True, a daily sample may not trigger an alarm, but if you trend and consolidate the results over many days you will be able to detect a problem. The sample size you need in a single day may never meet the need even with 100% sampling. Maybe you need to go 100% inspection if it is that critical.

#### scooon

##### Registered
True, a daily sample may not trigger an alarm, but if you trend and consolidate the results over many days you will be able to detect a problem. The sample size you need in a single day may never meet the need even with 100% sampling. Maybe you need to go 100% inspection if it is that critical.
My main problem is that we have a sampling plan, but no one knows who based the procedure on what. I am trying to reduce the size of the control sample. In this case, 100% inspection is not possible because the population is huge

#### Steve Prevette

##### Deming Disciple
Super Moderator
The main question (at least for a go no-go inspection plan) is how long can you go without determining there is a problem. You can look at the operating curve for the tests in terms of balancing failure to detect and false alarm rates. There was an effort in MIL STD 105 series (which has been superceded by an ISO document) to do that balancing based upon stated AQL and seriousness of the defect being tested for. There are also two-step sampling plans and other nuances available.

You might want to consider automation in the testing routine. The ability to automatically sort fruit is amazing.
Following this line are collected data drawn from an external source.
{"compound": "FeNiSi4", "space_group": "R-3m", "system": "neutral Si-on-Ni antisite, 24-atom cell, from the pure elements", "method": "SevenNet-l3i5 (machine-learned potential)", "formation energy [eV]": 2.20}
{"compound": "orthorhombic Sn2Si9Ge", "space_group": "Fmm2", "method": "PBE", "volume [Å³ per atom]": 24.3}
{"compound": "orthorhombic ordered Mg0.25Zn0.75O", "space_group": "Cmc21", "method": "AM05", "hole mass (harmonic mean over directions) [m_e]": 0.708}
{"compound": "TiMo3C2N2", "space_group": "P-3m1", "system": "Se substituting for C, 1 in 8", "method": "PBEsol", "lattice constant a [Å]": 2.900, "lattice constant c [Å]": 11.38, "mean distance from the doped site to its 6 nearest neighbours [Å]": 2.345, "change in volume per atom [%]": 3.496}
{"compound": "K2MgH2F2", "space_group": "I4/mmm", "system": "(001) surface, 19.9 Å film", "method": "PBE", "ionization potential [eV]": 4.28}
{"compound": "tetragonal Nb5Se4", "space_group": "I4/m", "system": "neutral niobium vacancy (12-fold site), supercell size: 27 atoms, chemical potential limit: Nb-rich", "method": "PBEsol", "formation energy [eV]": 1.91}
{"compound": "rhombohedral AlBN2", "space_group": "R3m", "system": "(11-20) facet, 7.1 Å thin film", "method": "HSE06@PBE", "ionization potential [eV]": 5.75}
{"compound": "SnGe7", "space_group": "Pmm2", "system": "neutral Sn vacancy, 32-atom cell", "method": "GFN1-xTB (tight binding)", "density of states within about 0.4 eV of the Fermi level [states/eV per atom]": 0.291}
{"compound": "monoclinic WMo2C3", "space_group": "Cm", "system": "(010) facet, 7.2 Å thin film", "method": "r2SCAN", "density of states within about 0.2 eV of the Fermi level [states/eV per atom]": 0.414}
{"compound": "silicon(IV) oxide", "system": "film with its surfaces parallel to the (001) planes, approx. thickness 9 Å, S instead of the outermost O", "method": "LDA", "electron affinity [eV]": 4.44}
{"compound": "monoclinic InGa2N3", "space_group": "Cm", "system": "(010) facet, 5.0 Å thin film", "method": "PBE", "electron affinity [eV]": 4.46}
{"compound": "orthorhombic TiNiAl4", "space_group": "Amm2", "system": "(010) facet, 3.9 Å thin film", "method": "rSCAN", "density of states within about 0.2 eV of the Fermi level [states/eV per atom]": 0.566}
{"compound": "TaNbRu2", "space_group": "P4/mmm", "system": "(110) surface, 6.5 Å film", "method": "r2SCAN", "work function [eV]": 4.64}
{"compound": "W2MoCrN4", "space_group": "Cm", "method": "SevenNet-l3i5 (machine-learned potential)", "shear modulus (Hill average) [GPa]": 121.8, "Young's modulus (Hill average) [GPa]": 324.4}
{"compound": "corundum-type In2O3", "space_group": "R-3c", "system": "(10-11) surface, 6.9 Å film", "method": "PBE", "electron affinity [eV]": 6.22, "measured": "In2O3 (Ia-3): electron affinity 4.5 eV"}
{"compound": "rock-salt NaF", "space_group": "Fm-3m", "system": "(001) surface, 11.4 Å film", "method": "r2SCAN", "electron affinity [eV]": 0.53}
{"compound": "cubic VGe3", "space_group": "Pm-3n", "system": "neutral vanadium vacancy, supercell size: 32 atoms, chemical potential limit: Ge-rich", "method": "MACE-MPA-0 (machine-learned potential)", "formation energy [eV]": 1.53}
{"compound": "orthorhombic Hg2Zn3SeTe4", "space_group": "Imm2", "method": "LDA", "bulk modulus [GPa]": 54}
{"compound": "orthorhombic TaTi3Si3Ge", "space_group": "Pmm2", "system": "neutral silicon-on-titanium antisite (site 3 of 3), supercell size: 32 atoms", "method": "r2SCAN", "mean outward shift of the defect site's first shell of neighbours [Å]": 0.041, "largest shift of a host atom [Å]": 0.382}
{"compound": "tetragonal ordered Al0.75In0.25", "space_group": "I4/mmm", "method": "LDA", "density of states within about 0.4 eV of the Fermi level [states/eV per atom]": 0.407}
{"compound": "trigonal Mg2CdZnO4", "space_group": "P3m1", "system": "(11-20) facet, 8.2 Å thin film", "method": "LDA", "surface energy [J/m²]": 1.23}
{"compound": "monoclinic Fe3CoPdNi", "space_group": "Cm", "system": "(010) facet, 7.2 Å thin film", "method": "PET-OMat-S (machine-learned potential)", "surface energy [J/m²]": 2.17}
{"compound": "CsAuBr3 perovskite", "space_group": "I4/mmm", "system": "(100) facet, 15.9 Å thin film", "method": "HSE06@PBE", "calculated smallest direct gap [eV]": 1.727, "measured": "bulk CsAuBr3 (distorted perovskite, I4/mmm): optical gap 1.6 eV (optical reflectivity)"}
{"compound": "trigonal Na14Mn2O9", "space_group": "P-3", "system": "neutral sodium vacancy (site 1 of 3), supercell size: 25 atoms", "method": "r2SCAN", "mean outward shift of the defect site's first shell of neighbours [Å]": 0.198, "largest shift of a host atom [Å]": 0.242}
{"compound": "orthorhombic TaMoCo2", "space_group": "Pmmm", "system": "(110) facet, 8.6 Å thin film", "method": "r2SCAN", "remark": "doubtful: it includes the strain energy of another functional's geometry", "surface energy [J/m²]": 2.73}
{"compound": "AuBe5-type LuCu5", "system": "zinc replacing copper (6-fold site), 1 of 20 replaced", "method": "PET-OMAD-S (machine-learned potential)", "substitution energy [eV]": -0.29}
{"compound": "rhombohedral scandium trichloride", "space_group": "R-3", "method": "PET-MAD-S 1.6+D3(BJ) (machine-learned potential)", "volume [Å³ per atom]": 25.8, "measured": "volume 26.11 Å³/atom (293 K, diffraction)"}
{"compound": "monoclinic HfZrTi2O8", "space_group": "P2", "method": "PBE", "mean electronic relative permittivity": 5.327, "long-wavelength refractive index (mean over directions)": 2.308}
{"compound": "trigonal TiMo2PtS8", "space_group": "P3m1", "system": "neutral sulfur vacancy (site 6 of 8), 36 atoms per supercell, pure elements as reference", "method": "PBE", "remark": "doubtful: it includes the strain energy of another functional's geometry", "formation energy [eV]": 2.91}
{"compound": "cubic ordered Na1.25Li0.75O", "space_group": "P-43m", "method": "LDA (VWN)", "remark": "doubtful: it includes the strain energy of another functional's geometry", "energy of mixing from Li2O and Na2O in the Fm-3m structure [meV/atom]": 118.4}
{"compound": "rhombohedral BiSbSeTe2", "space_group": "R3m", "system": "free-standing 2D crystal, 1 layer thick", "method": "r2SCAN", "calculated band gap [eV]": 1.01}
{"compound": "WMo4", "space_group": "Fmmm", "system": "(010) surface, 6.7 Å film", "method": "PBE", "calculated band gap [eV]": 0.00}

One thing that CAN significantly cut down on sample size is to shift from go no-go to an actual measurement. Such as dimension, weight, resistance, whatever. With that you can then do SPC on the data and be able to detect a shift in the data much faster, and before it hits rejection criteria. But the reality of life (and statistics) is if you have a very low failure rate you are testing for, it will take a LOT of samples. If it is continuous sampling, you can stretch out the sampling, but that means a longer time to detect the problem.

#### scooon

##### Registered
The main question (at least for a go no-go inspection plan) is how long can you go without determining there is a problem. You can look at the operating curve for the tests in terms of balancing failure to detect and false alarm rates. There was an effort in MIL STD 105 series (which has been superceded by an ISO document) to do that balancing based upon stated AQL and seriousness of the defect being tested for. There are also two-step sampling plans and other nuances available.

You might want to consider automation in the testing routine. The ability to automatically sort fruit is amazing.

One thing that CAN significantly cut down on sample size is to shift from go no-go to an actual measurement. Such as dimension, weight, resistance, whatever. With that you can then do SPC on the data and be able to detect a shift in the data much faster, and before it hits rejection criteria. But the reality of life (and statistics) is if you have a very low failure rate you are testing for, it will take a LOT of samples. If it is continuous sampling, you can stretch out the sampling, but that means a longer time to detect the problem.
For this AQL criteria like 11-17 ppm it can be longer for example 1 month or 1 year.